#### [Required work]
Using the data that follows, return exactly the lines from the one that contains "monoclinic Se4SiSn; C2;" through the one that contains "trigonal AuCuSn2; P-3m1;", ends included.

========

At the r2SCAN level, a (310)-oriented Sc6As2S surface [C2/m, #12] (As termination above Sc) shows a surface energy of 1.0 J/m2.
According to r²SCAN+rVV10 with HSE06 band edges, interstitial H in K4Ru2OCl10 [I4/mmm] (remark: further charges may be stable) has a unpaired electrons (charge +1) of 4.
At the r²SCAN+rVV10 level, a (100)-oriented CdZnSe2 surface [Pmn2_1, #31] (CdZnSe2 termination above CdZnSe2, from the bulk band edges) shows an electron affinity of 4.5 eV.
At the r²SCAN+rVV10 with HSE06 band edges level, Al vacancy in Sr3AlP3 [Cmce] (in the growth that favours it most) (remark: further charges may be stable) shows a formation energy with Fermi level in mid gap of 1.93 eV.
According to HSE06, P on Si's site next to a vacancy of Si in HfSiO4 [I41/amd] (remark: P_Si–v_Si(-5) has rearranged away from the named sites; P_Si–v_Si(-5) may not be converged; P_Si–v_Si can rearrange into a lower defect) has a metastable transition level above valence band (-4/-5) of 5.46 eV and a metastable transition level below conduction band (-4/-5) of 1.78 eV.
At the r²SCAN+rVV10 with HSE06 band edges level, a F dopant on a Se site in ZnIn2Te3Se [P1, #1] (Δμ at the growth limit of lowest defect ΔHf) shows a formation energy with Fermi level in mid gap of 1.41 eV.
At the r2SCAN level, a (100)-oriented Zn2Ge3O8 surface [P4_332, #212] (half a plane of Zn termination above Ge3O8, 2 Zn, Ge3O8, 2 Zn, Ge3O8 and 2 Zn, from the bulk band edges) shows an ionization energy of 8.0 eV.
According to r2SCAN, the (20-1) surface of Cu2(PO4)F [C2/c] (ending in O over F, from the bulk band edges) has an electron affinity of 6.9 eV.
At the DD-RSH-CAM level, a Mg-on-Zn antisite defect in MgZnS2 [Pmc2_1, #26] (remark: further charges may be stable) shows a transition level above valence band (+2/0) of 0.13 eV and a transition level below conduction band (+2/0) of 4.67 eV.
According to r2SCAN, a neutral lattice vacancy in β-Ta [P-42_1m, #113] (Wyckoff position 8f (0.07, 0.76, 0.25), in the Ta-rich limit) has a unrelaxed formation energy of 3.85 eV and a change of net moment of 0.0 μB.
At the r²SCAN+rVV10 with HSE06 band edges level, N on S's site in Ga2TeS2 [I41md] (remark: further charges may be stable) shows a transition level above valence band (0/-1) of 0.84 eV and a transition level below conduction band (0/-1) of 2.18 eV.
At the r2SCAN level, the (010) surface of γ-TeO2 [P212121] (ending in Te over O, from the bulk band edges) shows an electron affinity of 2.4 eV.
At the r2SCAN level, a (101)-oriented TiPd6In surface [P4/mmm, #123] (1.5 Pd (out of 2 Pd) termination above TiPd) shows a work function of 4.3 eV.
According to r2SCAN, the (230) surface of Mg2GaPN4 [Pmn21] (ending in MgGa (out of Mg4Ga2P2N4) over N, N, Mg3GaP2N4 (out of Mg4Ga2P2N4) and N) has an outer atoms move out from slab middle (Ga) of -0.32 Å and an outer atoms move out from slab middle (Mg) of -0.06 Å.
At the r2SCAN level, a (010)-oriented FeIr2 surface [Cmcm, #63] (Fe termination above Ir) shows a work function of 4.8 eV.
According to r2SCAN, a (103)-oriented Ti2Cu3 surface [I4/mmm, #139] (half a plane of Cu termination above Ti, Cu and Cu) has a work function of 4.0 eV.
At the r2SCAN level, a (001)-oriented YbSe2 surface [P4/nmm, #129] (Se termination above Yb) shows a moment within spheres of topmost atoms (Yb) of 0.52 μB.
According to r2SCAN, a disordered solid solution of ZnO1−xTex (x = 0.022) [F-43m, #216] has a volume of 12 Å³/atom.
At the DD-RSH-CAM level, a B dopant on an O site in B-Ta2O5 (8f (0.11, 0.45, 0.97)) (remark: further charges may be stable) shows a transition level above valence band (+3/+2) of 4.73 eV, a transition level below conduction band (+3/+2) of 0.97 eV, a transition level above valence band (+2/-2) of 4.86 eV and a transition level below conduction band (+2/-2) of 0.85 eV.
According to r2SCAN, a disordered solid solution of Y5Ge1.5Sn1.5 [P6_3/mcm, #193] has a volume of 27 Å³/atom.
At the HSE06 level, Y on Al's site next to interstitial H in α-Al2O3 [R-3c] shows a net spin moment (charge -1) of 0 μB.
At the r2SCAN level, a (010)-oriented InAlN2 surface [Pna2_1, #33] (N termination above InAl) shows a computed gap at face of 1.82 eV.
According to r2SCAN, Ti on Hf's site next to interstitial H in HfZrO4 [Pc] (an ordered alloy) has a metastable transition level above valence band (0/-1) of 3.44 eV and a metastable transition level above valence band (-1/-2) of 3.43 eV.
At the r2SCAN level, a (010)-oriented Y4GeO8 surface [Pnma, #62] (O termination above O, Y and Y2GeO4) shows a computed gap at face of 3.64 eV.
According to r2SCAN, a (10-1)-oriented Sr3IrO6 surface [P2_1/c, #14] (O termination above O and O, from the bulk band edges) has an ionization energy of 4.9 eV.
At the r²SCAN+rVV10 level, a (100)-oriented Yb2GeSe4 surface [P2_1/m, #11] (Ge (out of YbGe) termination above 2 Se, Yb (out of YbGe) and Yb) shows a work function of 5.0 eV.
According to r²SCAN+rVV10, a neutral vacant S site in InSbS [C2/m, #12] (S-rich regime) has a formation energy of 2.5 eV.
According to r²SCAN+U, a disordered solid solution of CaVxZr1−xO3 (x = 0.5) [Pnma, #62] has a formation energy of -3.3 eV/atom.
According to r2SCAN, a (201)-oriented YZr3N4 surface [Cmmm, #65] (YZr3N4 termination above YZr3N4) has a work function of 1.8 eV.
According to r2SCAN, a (10-10)-oriented Nd3BeCrS7 surface [P6_3, #173] (Nd termination above S, S and BeS, from the bulk band edges) (remark: 4f levels left out) has an ionization energy of 2.8 eV.
According to r²SCAN with HSE06 band edges, interstitial Mg in MgCN2 [P63/mmc] (in the growth that favours it most) has a formation energy with Fermi level in mid gap of 3.83 eV.
At the r2SCAN level, a neutral vacant O site in Ag2Cr2O7 [P-1, #2] (2i site at (0.39, 0.44, 0.67), O-rich conditions) shows a formation energy of 1.9 eV.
Simulation summary

formula  symmetry  case  method  average volume per atom [Å3/atom]
BaMg2Si2Sr  P4mm  -1.2% [100] uniaxial strain  DFT (LDA)  26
monoclinic ordered ZnTe<sub>0.5</sub>S<sub>0.5</sub> in Cm | r2SCAN+rVV10 | heat of formation: -0.71 eV atom⁻¹
monoclinic SbClF<sub>6</sub> in C2/m, (1 1 -1) slab | r2SCAN+rVV10 | ionization potential: 9.35 eV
crystal & symmetry & experiment & method & average volume per atom [Å³ per atom] \\
\hline
Be$_{2}$GeSiN$_{4}$ & Pc & - & r²SCAN & 9 \\
PbCrO$_{4}$B & Pnma & volume 12.00 Å³/atom (diffraction) & HSE & 12 \\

Formula; Space group; System; Theory; Remark; Result; measured
BiS3Sb; -; nanosheet; DFT-PBE; -; directionally averaged hole effective mass (harmonic mean) 0.692 m_e; -
monoclinic Se4SiSn; C2; (001) plane strained biaxially by +1%, remaining dimensions unchanged; HSE06@PBE; -; calculated band-gap energy 1.78 eV; -
hexagonal As2CoLi6; P-62m; -; PET-OMat-S (machine-learned potential); -; mean atomic volume 14.8 Å³ per atom; -
cubic Au3Sb4Y3; I-43d; +2.4% equibiaxial strain in (001); DFT-PBEsol; -; mean atomic volume 24.2 Å³ per atom; unstrained Au3Sb4Y3 (I-43d): volume = 23.66 Å³/atom (diffraction)
trigonal AuCuSn2; P-3m1; (0001) plane strained biaxially by +3%, remaining dimensions unchanged; DFT-PBEsol; -; "near-Fermi-level density of states (DOS, window half-width ≈ 0.4 eV) 0.356 states/eV per atom; energy relative to the unstrained structure 20.78 meV/atom; ⟨σ∥⟩ (tension positive) 5.256 GPa"; -
CaCuOS; Pmmm; -; DFT (LDA); -; avg. Fermi velocity vF 5.868 10⁵ m/s; -
Co2PdNiP2; P-62m; -; SevenNet-l3i5 (machine-learned potential); -; minimum optical phonon frequency ω_min at the Γ point (imaginary modes negative) -146.8 cm^-1; -
cubic CoHf4Ir3Sb4; P-43m; -3% uniaxial strain parallel to [111]; DFT-r2SCAN; -; mean atomic volume 19.9 Å³ per atom; -
orthorhombic FeMnPt2; Pmmm; -1% uniaxial strain parallel to [010]; DFT-PBEsol; -; magnetic moment per atom 0.00 μ_B/atom; -
MgZnO2; P3m1; at 10 GPa; PBEsol+D4; -; calculated band-gap energy 1.81 eV; MgZnO2 (alloy, P63mc): band gap = 4.5 eV (film)
rock-salt MgS; Fm-3m; -; GW (G0W0 from PBE); -; calculated band-gap energy 4.27 eV; -
monoclinic Al3NPSb; Cm; -; DFT-PBEsol; -; calculated band-gap energy 0.00 eV; -
orthorhombic HfSi4TiV2; Pmmm; -; DFT-PBEsol; -; formation energy from the elements -0.43 eV/atom; -
Ti4CN3; Pm-3m; -; PET-MAD-S 1.6 (machine-learned potential); without LO-TO splitting; top zone-centre optical mode 569 cm^-1; -
rhombohedral copper(I) gallium oxide; R3m; at a pressure of 6 GPa; r2SCAN+D4; -; "near-Fermi-level density of states (DOS, window half-width ≈ 0.2 eV) 0.349 states/eV per atom; avg. Fermi velocity vF 1.763 10⁵ m/s"; -
LiAgS2; Pnnm; -; optB86b-vdW; doubtful: it includes the strain energy of another functional's geometry; formation energy from the elements -0.51 eV/atom; -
Sc2Co (100) [I4/mcm, no. 140], without spin polarization
functional: DFT (PBE)
E_surf: 1.2 J/m²

MnFeCo4Ge2 [R-3m, no. 166]
functional: DFT (r2SCAN)
maximum on-site magnetic moment: 3.31 μB
magnetisation μ0M: 1.39 T
magnitude of the spin polarisation P at the Fermi energy: 100 %
energy of the lowest non-ferromagnetic order relative to the ferromagnetic state: 181 meV per magnetic atom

Calculated properties

ScNi4Cu2 [I4/mmm] / r2SCAN / imaginary part of the interband dielectric function at 3 eV 14 / imaginary part of the interband dielectric function at 5 eV 7.4
monoclinic AsLa2Pt6 [C2/m] / r2SCAN / imaginary part of the interband dielectric function at 3 eV 13 / imaginary part of the interband dielectric function at 5 eV 9.9
orthorhombic RuTaZn [Cmcm] / r2SCAN / imaginary part of the interband dielectric function at 3 eV 21 / imaginary part of the interband dielectric function at 5 eV 13
SrCu2OSe [Cmcm] / r2SCAN / imaginary part of the interband dielectric function at 3 eV 5.2 / imaginary part of the interband dielectric function at 5 eV 5.7
rhombohedral Bi3GeTe4Y8 [R-3m] / r2SCAN+rVV10 / imaginary part of the interband dielectric function at 0.5 eV 1.9 / imaginary part of the interband dielectric function at 0.75 eV 1.6 / imaginary part of the interband dielectric function at 1 eV 1.3 / imaginary part of the interband dielectric function at 1.25 eV 2.0 / imaginary part of the interband dielectric function at 1.5 eV 4.8 / imaginary part of the interband dielectric function at 2 eV 8.4
ZrCu2P2 [Cmcm] / r2SCAN / imaginary part of the interband dielectric function at 3 eV 17 / imaginary part of the interband dielectric function at 5 eV 9.4
cubic MgNiPdZn [F-43m] / r2SCAN / imaginary part of the interband dielectric function at 0.5 eV 31 / imaginary part of the interband dielectric function at 0.75 eV 21 / imaginary part of the interband dielectric function at 1 eV 17 / imaginary part of the interband dielectric function at 1.25 eV 16 / imaginary part of the interband dielectric function at 1.5 eV 15 / imaginary part of the interband dielectric function at 2 eV 14
tetragonal La2SnZn2 [P4/mbm] / r2SCAN / imaginary part of the interband dielectric function at 3 eV 11 / imaginary part of the interband dielectric function at 5 eV 6.4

Calculated properties

dangling bond on a Si atom back-bonded to three Si, near the interface between SiO$_{2}$ and Si-strained Si$_{0.75}$Ge$_{0.25}$(001), 0.8 Å into the Si0.75Ge0.25 from interface 2, total charge 0, reaction: Si• + NH3 → Si-NH2 + H; r2SCAN meta-GGA (remark: one path at one site in one model; the bonds that change differ from those named; the released atom ends up bonded, not free; the products have a lower arrangement; only H's modes are counted; not checked against measurements); zero-point vibrational energy (ZPVE) correction to the forward barrier height, with H -0.243 eV; ΔE$_{ZPE}$‡ (forward, D) -0.172 eV; ΔZPE‡_rev (H) -0.084 eV; zero-point energy correction to the reverse barrier for deuterium -0.059 eV; ΔE$_{ZPE}$ (reaction, H) -0.159 eV; reaction ZPE change, products minus reactants, with D -0.112 eV
Si dangling bond back-bonded to two Si and one O near the HfO$_{2}$/Si(001) interface, 0.6 Å into the Si from interface 2, the lower (001) face of Si against HfO2, total charge +1, reaction: Si-H + H on an anion → bare Si + H2; r2SCAN meta-GGA (remark: one path at one site in one model; the reactants have a lower arrangement; only H's modes are counted, with one too many at the saddle; the same calculation in HSE06 missed its lab check); zero-point vibrational energy (ZPVE) correction to the forward barrier height, with H -0.135 eV; ΔE$_{ZPE}$‡ (forward, D) -0.096 eV; ΔZPE‡_rev (H) 0.014 eV; zero-point energy correction to the reverse barrier for deuterium 0.010 eV; ΔE$_{ZPE}$ (reaction, H) -0.149 eV; reaction ZPE change, products minus reactants, with D -0.105 eV
an O vacancy near the interface of amorphous HfO2 on amorphous Al2O3, 5.5 Å into the amorphous HfO2 from interface 1, total charge 0, reaction: the O vacancy + H2 → 2 H on its cations; r2SCAN meta-GGA (remark: one path at one site in one model; may include a change elsewhere in the stack; only H's modes are counted, with one too many at the saddle; not checked against measurements); zero-point vibrational energy (ZPVE) correction to the forward barrier height, with H -0.091 eV; ΔE$_{ZPE}$‡ (forward, D) -0.065 eV; ΔZPE‡_rev (H) -0.046 eV; zero-point energy correction to the reverse barrier for deuterium -0.033 eV; ΔE$_{ZPE}$ (reaction, H) -0.045 eV; reaction ZPE change, products minus reactants, with D -0.032 eV
a Si dangling bond (backed by two Si and one O) near the interface of SiO2 on Si(001), 1.2 Å into the Si from interface 1, total charge +1, reaction: Si-H → H in one of that atom's back bonds; r2SCAN meta-GGA (remark: one path at one site in one model; only H's modes are counted; the same calculation in HSE06 missed its lab check); zero-point vibrational energy (ZPVE) correction to the forward barrier height, with H -0.065 eV; ΔE$_{ZPE}$‡ (forward, D) -0.046 eV; ΔZPE‡_rev (H) -0.042 eV; zero-point energy correction to the reverse barrier for deuterium -0.030 eV; ΔE$_{ZPE}$ (reaction, H) -0.023 eV; reaction ZPE change, products minus reactants, with D -0.016 eV
O vacancy near the interface of amorphous HfO$_{2}$ on monolayer MoS$_{2}$, 6.1 Å into the amorphous HfO2 from interface 1, total charge +1, reaction: H in the O vacancy → the vacancy + H on a nearby anion; r2SCAN+rVV10 (remark: one path at one site in one model; only H's modes are counted, with one too many at the saddle; not checked against measurements); zero-point vibrational energy (ZPVE) correction to the forward barrier height, with H -0.028 eV; ΔE$_{ZPE}$‡ (forward, D) -0.020 eV; ΔZPE‡_rev (H) -0.133 eV; zero-point energy correction to the reverse barrier for deuterium -0.094 eV; ΔE$_{ZPE}$ (reaction, H) 0.105 eV; reaction ZPE change, products minus reactants, with D 0.074 eV
near-interfacial V_O in an amorphous HfO$_{2}$/InGaZn$_{4}$O$_{7}$ bilayer, both layers amorphous, 0.8 Å into the amorphous HfO2 from interface 2, total charge 0, reaction: the O vacancy + H2 → 2 H on its cations; r2SCAN meta-GGA (remark: one path at one site in one model; only H's modes are counted, with one too many at the saddle; not checked against measurements); zero-point vibrational energy (ZPVE) correction to the forward barrier height, with H -0.120 eV; ΔE$_{ZPE}$‡ (forward, D) -0.085 eV; ΔZPE‡_rev (H) -0.056 eV; zero-point energy correction to the reverse barrier for deuterium -0.040 eV; ΔE$_{ZPE}$ (reaction, H) -0.064 eV; reaction ZPE change, products minus reactants, with D -0.045 eV
V_O defect in the interface region of a-SiO$_{2}$ on a-InGaZnO$_{4}$, interface model 2, 0.5 Å into the amorphous InGaZnO4 from interface 2, total charge +2, reaction: H in the O vacancy + H on a nearby anion → the vacancy + H2; r2SCAN meta-GGA (remark: one path at one site in one model; an end point may not be fully relaxed; more than one step, with one saddle converged; only H's modes are counted; not checked against measurements); zero-point vibrational energy (ZPVE) correction to the forward barrier height, with H -0.163 eV; ΔE$_{ZPE}$‡ (forward, D) -0.116 eV; ΔZPE‡_rev (H) -0.001 eV; zero-point energy correction to the reverse barrier for deuterium -0.001 eV; ΔE$_{ZPE}$ (reaction, H) -0.162 eV; reaction ZPE change, products minus reactants, with D -0.115 eV
near-interfacial V_O in an amorphous Al$_{2}$O$_{3}$/In$_{3}$GaZn$_{2}$O$_{8}$ bilayer, both layers amorphous, 5.1 Å into the amorphous Al2O3 from interface 2, total charge 0, reaction: the O vacancy + H2 → 2 H on its cations; r2SCAN meta-GGA (remark: one path at one site in one model; only H's modes are counted; not checked against measurements); zero-point vibrational energy (ZPVE) correction to the forward barrier height, with H -0.052 eV; ΔE$_{ZPE}$‡ (forward, D) -0.037 eV; ΔZPE‡_rev (H) -0.105 eV; zero-point energy correction to the reverse barrier for deuterium -0.075 eV; ΔE$_{ZPE}$ (reaction, H) 0.054 eV; reaction ZPE change, products minus reactants, with D 0.038 eV
near-interface Si dangling bond with two C and one N back-bonds at nitrided SiO$_{2}$ on 4H-SiC(11-20), 0.6 Å into the 4H-SiC from interface 1, total charge 0, reaction: Si-H + H2O → Si-OH + H2; r2SCAN meta-GGA (remark: one path at one site in one model; only H's modes are counted; not checked against measurements); zero-point vibrational energy (ZPVE) correction to the forward barrier height, with H -0.153 eV; ΔE$_{ZPE}$‡ (forward, D) -0.108 eV; ΔZPE‡_rev (H) -0.034 eV; zero-point energy correction to the reverse barrier for deuterium -0.024 eV; ΔE$_{ZPE}$ (reaction, H) -0.119 eV; reaction ZPE change, products minus reactants, with D -0.084 eV
Si dangling bond (back-bonded to two Ge and one O) near the HfO$_{2}$/SiO$_{2}$/Si$_{0.75}$Ge$_{0.25}$(001) interface with Si$_{0.75}$Ge$_{0.25}$ strained to Si, 0.4 Å into the Si0.75Ge0.25 from interface 4, the lower (001) face of Si0.75Ge0.25 against SiO2, total charge 0, reaction: Si• + NH3 → Si-NH2 + H; r2SCAN meta-GGA (remark: one path at one site in one model; the bonds that change differ from those named; the end was held apart, and is no minimum; the released atom ends up bonded, not free; a doubtful saddle; no saddle lies above both ends; only H's modes are counted; not checked against measurements); zero-point vibrational energy (ZPVE) correction to the forward barrier height, with H -0.232 eV; ΔE$_{ZPE}$‡ (forward, D) -0.164 eV; ΔZPE‡_rev (H) 0.000 eV; zero-point energy correction to the reverse barrier for deuterium 0.000 eV; ΔE$_{ZPE}$ (reaction, H) -0.232 eV; reaction ZPE change, products minus reactants, with D -0.164 eV
near-interface Si dangling bond (back bonds: 2 Si, 1 O) in a HfO$_{2}$/SiO$_{2}$/Si(001) stack, 0.5 Å into the Si from interface 4, the lower (001) face of Si against SiO2, total charge 0, reaction: among the atoms of Si-H + HF, a step that breaks Si-H, O-H and Hf-F and forms Si-F, Hf-H and H-H; r2SCAN meta-GGA (remark: one path at one site in one model; a more direct path may be much lower; the start differs between HSE06 and r2SCAN; only H's modes are counted; not checked against measurements); zero-point vibrational energy (ZPVE) correction to the forward barrier height, with H -0.141 eV; ΔE$_{ZPE}$‡ (forward, D) -0.100 eV; ΔZPE‡_rev (H) -0.018 eV; zero-point energy correction to the reverse barrier for deuterium -0.013 eV; ΔE$_{ZPE}$ (reaction, H) -0.123 eV; reaction ZPE change, products minus reactants, with D -0.087 eV
a Ge dangling bond (backed by three Ge) near the interface of GeO2 on Ge(001), 1.5 Å into the Ge from interface 2, total charge +1, reaction: Ge-H → bare Ge + H in a nearby bond; r2SCAN meta-GGA (remark: one path at one site in one model; more than one step, with one saddle converged; the products have a lower arrangement; a carrier stays in the bands, so the reacting atoms have another charge; only H's modes are counted; not checked against measurements); zero-point vibrational energy (ZPVE) correction to the forward barrier height, with H -0.069 eV; ΔE$_{ZPE}$‡ (forward, D) -0.049 eV; ΔZPE‡_rev (H) -0.027 eV; zero-point energy correction to the reverse barrier for deuterium -0.019 eV; ΔE$_{ZPE}$ (reaction, H) -0.042 eV; reaction ZPE change, products minus reactants, with D -0.030 eV
near-interfacial V_O in an amorphous HfO$_{2}$/In$_{3}$GaZn$_{2}$O$_{8}$ bilayer, both layers amorphous, 0.0 Å into the amorphous HfO2 from interface 2, total charge +1, reaction: H in the O vacancy → the vacancy + H on a nearby anion; r2SCAN meta-GGA (remark: one path at one site in one model; the reactants have a lower arrangement; the products have a lower arrangement; only H's modes are counted; not checked against measurements); zero-point vibrational energy (ZPVE) correction to the forward barrier height, with H -0.056 eV; ΔE$_{ZPE}$‡ (forward, D) -0.039 eV; ΔZPE‡_rev (H) -0.147 eV; zero-point energy correction to the reverse barrier for deuterium -0.104 eV; ΔE$_{ZPE}$ (reaction, H) 0.092 eV; reaction ZPE change, products minus reactants, with D 0.065 eV
an O vacancy near the interface of amorphous Al2O3 on amorphous InGaZnO4, 2.0 Å into the amorphous Al2O3 from interface 2, total charge +1, reaction: H in the O vacancy → the vacancy + H on a nearby anion; r2SCAN meta-GGA (remark: one path at one site in one model; an end point may not be fully relaxed; only H's modes are counted; not checked against measurements); zero-point vibrational energy (ZPVE) correction to the forward barrier height, with H -0.041 eV; ΔE$_{ZPE}$‡ (forward, D) -0.029 eV; ΔZPE‡_rev (H) -0.158 eV; zero-point energy correction to the reverse barrier for deuterium -0.111 eV; ΔE$_{ZPE}$ (reaction, H) 0.116 eV; reaction ZPE change, products minus reactants, with D 0.082 eV
regular O site near the interface between amorphous InGaZnO$_{4}$ and amorphous HfO$_{2}$ on top of it, 1.8 Å into the amorphous HfO2 from interface 1, total charge +1, reaction: O-H → H on another O, sought towards the channel's middle; r2SCAN meta-GGA (remark: one path at one site in one model; only H's modes are counted; not checked against measurements); zero-point vibrational energy (ZPVE) correction to the forward barrier height, with H -0.145 eV; ΔE$_{ZPE}$‡ (forward, D) -0.102 eV; ΔZPE‡_rev (H) -0.146 eV; zero-point energy correction to the reverse barrier for deuterium -0.104 eV; ΔE$_{ZPE}$ (reaction, H) 0.002 eV; reaction ZPE change, products minus reactants, with D 0.001 eV
Si dangling bond back-bonded to three N atoms near the interface of Si$_{3}$N$_{4}$ on the polar faces of GaN, 1.0 Å into the amorphous Si3N4 from interface 2, the N face, (000-1), of GaN against Si3N4, total charge 0, reaction: Si-H + HF → Si-F + H2; r2SCAN meta-GGA (remark: one path at one site in one model; only H's modes are counted; not checked against measurements); zero-point vibrational energy (ZPVE) correction to the forward barrier height, with H -0.087 eV; ΔE$_{ZPE}$‡ (forward, D) -0.062 eV; ΔZPE‡_rev (H) -0.033 eV; zero-point energy correction to the reverse barrier for deuterium -0.023 eV; ΔE$_{ZPE}$ (reaction, H) -0.055 eV; reaction ZPE change, products minus reactants, with D -0.039 eV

========

#### [Final answer]
monoclinic Se4SiSn; C2; (001) plane strained biaxially by +1%, remaining dimensions unchanged; HSE06@PBE; -; calculated band-gap energy 1.78 eV; -
hexagonal As2CoLi6; P-62m; -; PET-OMat-S (machine-learned potential); -; mean atomic volume 14.8 Å³ per atom; -
cubic Au3Sb4Y3; I-43d; +2.4% equibiaxial strain in (001); DFT-PBEsol; -; mean atomic volume 24.2 Å³ per atom; unstrained Au3Sb4Y3 (I-43d): volume = 23.66 Å³/atom (diffraction)
trigonal AuCuSn2; P-3m1; (0001) plane strained biaxially by +3%, remaining dimensions unchanged; DFT-PBEsol; -; "near-Fermi-level density of states (DOS, window half-width ≈ 0.4 eV) 0.356 states/eV per atom; energy relative to the unstrained structure 20.78 meV/atom; ⟨σ∥⟩ (tension positive) 5.256 GPa"; -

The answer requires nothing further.